The under-water volcano Columbus, situated 6,5 meters south-east of Santorini in the Aegean sea, is being observed with great interest by Greek and German scientists. The have registered constant earthquakes of 4 Richter, hot air eruptions and continuous changes in the sea floor around the crater. The volcano is 470 meters high and reaches down to 17 meters beneath the sea floor. Its crater’s width is out of proportion- 1.5 kilometers. Complex submarine equipment has shown that Columbus’s volcanic activity never stops. It is the reason for the frequent earthquakes and constant changes in the surface around the crater.

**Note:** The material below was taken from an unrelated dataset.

Simulation summary

Calculations on YLuV₂O₈ (I4̄m2) with CHGNet 0.3.0 (machine-learned potential) yield a frequency of the lowest Γ-point optical mode (negative values denote imaginary frequencies) of 90.73 cm⁻¹.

“The distortion of the sea floor is minor but it can be seen on the walls of the crater and in the 10-15-kilometers perimeter around it,” says Martin Heds from the Geology and Seismology institute to the Hamburg University. According to him, this does not indicate an eruption in near future. The last eruption of Columbus was in 1650. “Reservoirs” filled with hot water, reaching 200 degrees centigrade, resembling under-water fire places and releasing different kinds of gases- mostly carbon dioxide and hydrogen sulphide, were found around the volcano. Another reservoir- 5 kilometers wide is situated under the volcano, filled with magma. A liquid, boiling substance is being released by this reservoir, causing the earthquakes and the other phenomena observed by the scientists.
To compare, the other volcano situated nearby is not causing any earthquakes, no release of submarine gases is observed and the gases evolving obove the sea-surface have a temperature of 17 degrees centigrade, i. e., it is in a quiet stage. Columbus is part of the Santorini volcanic center, belonging to the Volcanic group of the South Aegean, together with Susaki, Metana, Milos and Nisiros. This group appeared around 13 years ago when the north part of the African tectonic slab began submerging under Aegean sea’s slab.